** About this task **
According to the text below on creating a zero-ETL integration, about how long did the status take to change from Creating to Active?

-- Source extract follows --

Create the zero-ETL integration

To create the zero-ETL integration, complete the following steps:

  1. On the Amazon RDS console, choose Zero-ETL integrations in the navigation pane.
  2. Choose Create zero-ETL integration.

Create zero-ETL integration on the Amazon RDS console

  1. For Integration identifier, enter a name, for example zero-etl-demo.

Enter the Integration identifier

  1. For Source database, choose Browse RDS databases and choose the source cluster zero-etl-source-rms.
  2. Choose Next.

Browse RDS databases for zero-ETL source

  1. Under Target, for Amazon Redshift data warehouse, choose Browse Redshift data warehouses and choose the Redshift data warehouse (zero-etl-target-rs).
  2. Choose Next.

Browse Redshift data warehouses for zero-ETL integration

  1. Add tags and encryption, if applicable.
  2. Choose Next.
  3. Verify the integration name, source, target, and other settings.
  4. Choose Create zero-ETL integration.

Create zero-ETL integration step 4

You can choose the integration to view the details and monitor its progress. It took about 30 minutes for the status to change from Creating to Active.

Zero-ETL integration details

The time will vary depending on the size of your dataset in the source.

-- Source extract concluded --
-- Record excerpts follows --

Relaxed structures: Pbca HfO2(011) on C2/c Nb2O5(100)

1 cell of HfO2(011) on 2 of Nb2O5(100), with [100] along [010]; the film is strained by −1.4% and −3.4% in the plane and +1.8% along its normal. The learned potential PET-MAD placed the film on the substrate, for up to three pairs of terminations. DFT then relaxed up to 6 Å on each side of the interface, with the rest of the substrate held and the rest of the film rigid, and the same atoms of each slab alone.

The interface (32 Hf, 24 Nb and 124 O atoms), relaxed in r2SCAN+rVV10:
180
Lattice="4.868 0 0 0 11.0894 0 0 0 50.4" pbc="T T F"
O 4.728 2.349 6.695
O 0.142 5.122 6.698
O 4.728 7.894 6.695
O 0.142 10.666 6.698
Nb 3.782 0.767 7.496
O 2.331 2.125 7.48
Nb 1.077 3.539 7.495
O 2.537 4.896 7.478
Nb 3.782 6.312 7.496
O 2.331 7.67 7.48
Nb 1.077 9.084 7.495
O 2.537 10.441 7.478
O 4.353 0.87 9.287
O 0.513 3.641 9.288
O 4.353 6.415 9.287
O 0.513 9.186 9.288
O 2.152 0.005 10.624
O 2.714 2.777 10.623
O 2.152 5.55 10.624
O 2.714 8.322 10.623
Nb 3.685 1.32 11.025
Nb 1.184 4.093 11.025
Nb 3.685 6.865 11.025
Nb 1.184 9.637 11.025
O 0.352 2.2 11.831
O 4.516 4.972 11.831
O 0.352 7.744 11.831
O 4.516 10.517 11.831
O 2.786 1.142 12.922
O 2.082 3.915 12.922
O 2.786 6.687 12.922
O 2.082 9.459 12.922
Nb 1.259 2.033 13.738
Nb 3.609 4.805 13.738
Nb 1.259 7.578 13.738
Nb 3.609 10.35 13.738
O 0.276 0.571 14.12
O 4.592 3.344 14.12
O 0.276 6.116 14.12
O 4.592 8.888 14.12
O 1.948 2.5 15.459
O 2.92 5.272 15.459
O 1.948 8.045 15.459
O 2.92 10.817 15.459
O 4.592 1.657 16.799
O 0.276 4.429 16.799
O 4.592 7.201 16.799
O 0.276 9.974 16.799
Nb 3.609 0.195 17.181
Nb 1.259 2.967 17.181
Nb 3.609 5.739 17.181
Nb 1.259 8.512 17.181
O 2.082 1.086 17.996
O 2.786 3.858 17.996
O 2.082 6.63 17.996
O 2.786 9.403 17.996
O 4.524 0.028 19.079
O 0.355 2.806 19.106
O 4.519 5.583 19.108
O 0.356 8.326 19.084
Nb 3.655 9.231 19.805
Nb 3.684 3.704 19.898
Nb 1.157 0.93 19.961
Nb 1.153 6.471 19.984
O 2.731 2.237 20.289
O 2.155 5.004 20.305
O 2.713 7.773 20.301
O 2.19 10.547 20.288
O 4.527 9.676 21.495
O 0.576 1.378 21.661
O 4.345 4.207 21.662
O 0.545 6.835 21.74
O 2.444 0.108 22.953
O 2.188 8.575 23.061
Nb 3.67 9.846 23.105
O 2.257 3.159 23.156
Nb 1.33 1.636 23.532
Nb 3.915 4.271 23.471
Nb 1.04 7.247 23.609
O 2.772 5.789 23.848
O 4.65 2.586 24.122
O 4.803 11.027 24.124
O 0.448 5.356 24.165
O 4.424 8.286 24.187
O 2.254 1.354 25.288
O 1.357 7.41 25.593
Hf 1.968 5.467 25.852
Hf 4.019 0.261 25.968
O 3.212 3.866 26.141
O 3.021 9.621 26.184
O 0.758 3.929 26.273
O 3.81 6.265 26.603
Hf 4.446 8.187 26.607
O 0.566 9.996 26.552
Hf 1.94 2.525 27.049
O 0.129 1.519 27.11
Hf 4.413 4.639 27.774
O 2.761 0.696 27.88
O 1.439 5.675 27.861
Hf 1.916 9.921 28.057
O 3.219 8.334 28.399
O 0.731 8.203 28.488
O 3.175 3.159 28.67
O 0.771 3.14 28.833
Hf 4.415 1.469 29.141
O 0.191 10.661 29.069
O 3.898 5.809 29.39
Hf 2.031 6.821 29.405
Hf 4.399 9.018 30.144
O 2.532 10.024 30.155
Hf 2.023 3.308 30.507
O 1.47 5.222 30.625
O 0.797 1.602 30.822
O 3.23 1.526 30.903
O 0.793 7.564 31.022
O 3.215 7.496 31.129
O 3.899 3.884 31.316
Hf 4.457 5.814 31.44
O 0.07 10.179 31.734
Hf 1.964 0.081 31.757
Hf 4.459 2.276 32.518
O 1.483 3.264 32.54
Hf 1.96 7.63 32.837
O 2.521 9.56 32.958
O 3.201 5.947 33.148
O 0.755 5.878 33.254
O 3.192 0.83 33.373
O 0.77 0.76 33.479
O 0.087 8.238 33.668
Hf 4.396 10.169 33.791
O 3.915 3.445 34.085
Hf 2.021 4.432 34.109
Hf 4.396 6.627 34.869
O 2.504 7.617 34.892
Hf 2.026 0.895 35.186
O 1.463 2.822 35.308
O 0.783 10.301 35.499
O 3.23 10.233 35.605
O 0.793 5.182 35.725
O 3.215 5.114 35.832
O 3.899 1.502 36.019
Hf 4.457 3.432 36.142
O 0.07 7.797 36.436
Hf 1.964 8.788 36.46
O 1.483 0.882 37.243
Hf 4.459 10.983 37.22
Hf 1.96 5.248 37.539
O 2.521 7.178 37.66
O 3.201 3.564 37.851
O 0.755 3.496 37.957
O 3.192 9.537 38.076
O 0.77 9.467 38.182
O 0.104 5.855 38.352
Hf 4.396 7.773 38.505
O 3.886 1.002 38.825
Hf 2.03 2.026 38.821
Hf 4.374 4.252 39.531
O 2.59 5.335 39.588
Hf 1.987 9.576 39.873
O 1.365 0.414 39.956
O 0.808 7.892 40.183
O 3.29 8.002 40.361
O 0.808 2.849 40.452
O 3.207 2.752 40.467
Hf 4.497 1.176 40.915
O 0.257 5.32 41.116
Hf 2.051 6.499 41.235
O 3.612 10.431 41.172
O 1.383 9.567 41.924
Hf 4.465 8.56 42.164
Hf 1.859 2.931 42.261
O 2.765 4.738 42.294
O 0.895 1.093 42.548
O 3.336 1.608 42.71
O 3.265 7.078 42.764
O 0.828 7.051 42.881
Hf 2.491 10.88 42.896
Hf 4.519 5.419 42.99
O 0.597 3.792 43.567
O 3.806 9.671 43.7

The strained slab of Pbca HfO2(011) alone (32 Hf and 64 O atoms), relaxed in r2SCAN+rVV10:
96
Lattice="4.868 0 0 0 11.0894 0 0 0 32" pbc="T T F"
O 2.611 1.387 6.796
O 0.943 7.27 6.931
Hf 1.898 5.643 7.49
Hf 3.929 0.18 7.589
O 0.725 4.014 7.611
O 3.157 3.98 7.729
O 3.078 9.457 7.777
O 0.649 9.964 7.967
O 3.642 6.326 8.209
Hf 4.552 8.129 8.239
Hf 1.96 2.503 8.329
O 0.169 1.499 8.567
O 2.816 0.629 9.323
Hf 4.37 4.564 9.255
O 1.295 5.74 9.372
Hf 1.925 9.886 9.576
O 0.745 8.208 10.043
O 3.215 8.31 10.023
O 3.131 3.062 10.132
O 0.744 3.174 10.309
O 0.182 10.649 10.539
Hf 4.438 1.487 10.618
O 3.833 5.73 10.902
Hf 2.043 6.803 10.953
Hf 4.393 9.03 11.672
O 2.527 10.048 11.67
Hf 2.025 3.293 11.984
O 1.45 5.207 12.14
O 0.799 1.6 12.307
O 3.231 1.521 12.414
O 0.793 7.559 12.534
O 3.215 7.492 12.64
O 3.9 3.88 12.828
Hf 4.457 5.81 12.951
O 0.071 10.175 13.245
Hf 1.964 0.076 13.268
Hf 4.459 2.271 14.029
O 1.483 3.259 14.052
Hf 1.96 7.626 14.348
O 2.521 9.555 14.469
O 3.201 5.942 14.66
O 0.755 5.873 14.765
O 3.192 0.825 14.885
O 0.77 0.755 14.991
O 0.087 8.234 15.18
Hf 4.396 10.164 15.302
O 3.916 3.441 15.597
Hf 2.021 4.427 15.621
Hf 4.397 6.623 16.381
O 2.504 7.612 16.404
Hf 2.026 0.89 16.698
O 1.463 2.817 16.82
O 0.783 10.296 17.011
O 3.231 10.228 17.117
O 0.793 5.177 17.236
O 3.215 5.109 17.343
O 3.9 1.497 17.531
Hf 4.457 3.428 17.654
O 0.071 7.792 17.948
Hf 1.964 8.783 17.971
Hf 4.459 10.978 18.732
O 1.483 0.877 18.754
Hf 1.96 5.243 19.051
O 2.521 7.173 19.172
O 3.201 3.56 19.363
O 0.755 3.491 19.468
O 3.192 9.532 19.587
O 0.77 9.463 19.694
O 0.104 5.85 19.864
Hf 4.396 7.768 20.016
O 3.886 0.997 20.336
Hf 2.03 2.022 20.332
Hf 4.374 4.247 21.043
O 2.591 5.33 21.1
Hf 1.987 9.572 21.384
O 1.366 0.41 21.467
O 0.808 7.887 21.695
O 3.29 7.997 21.873
O 3.207 2.747 21.979
O 0.808 2.844 21.963
Hf 4.497 1.171 22.427
O 0.257 5.315 22.627
Hf 2.051 6.494 22.746
O 3.613 10.427 22.684
O 1.383 9.562 23.436
Hf 4.466 8.555 23.675
Hf 1.859 2.926 23.773
O 2.765 4.733 23.805
O 0.895 1.088 24.06
O 3.336 1.603 24.222
O 3.265 7.073 24.275
O 0.828 7.046 24.393
Hf 2.491 10.875 24.407
Hf 4.519 5.414 24.502
O 0.597 3.787 25.079
O 3.806 9.666 25.212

-- Record excerpts concluded --

** Completed exercise **
About 30 minutes.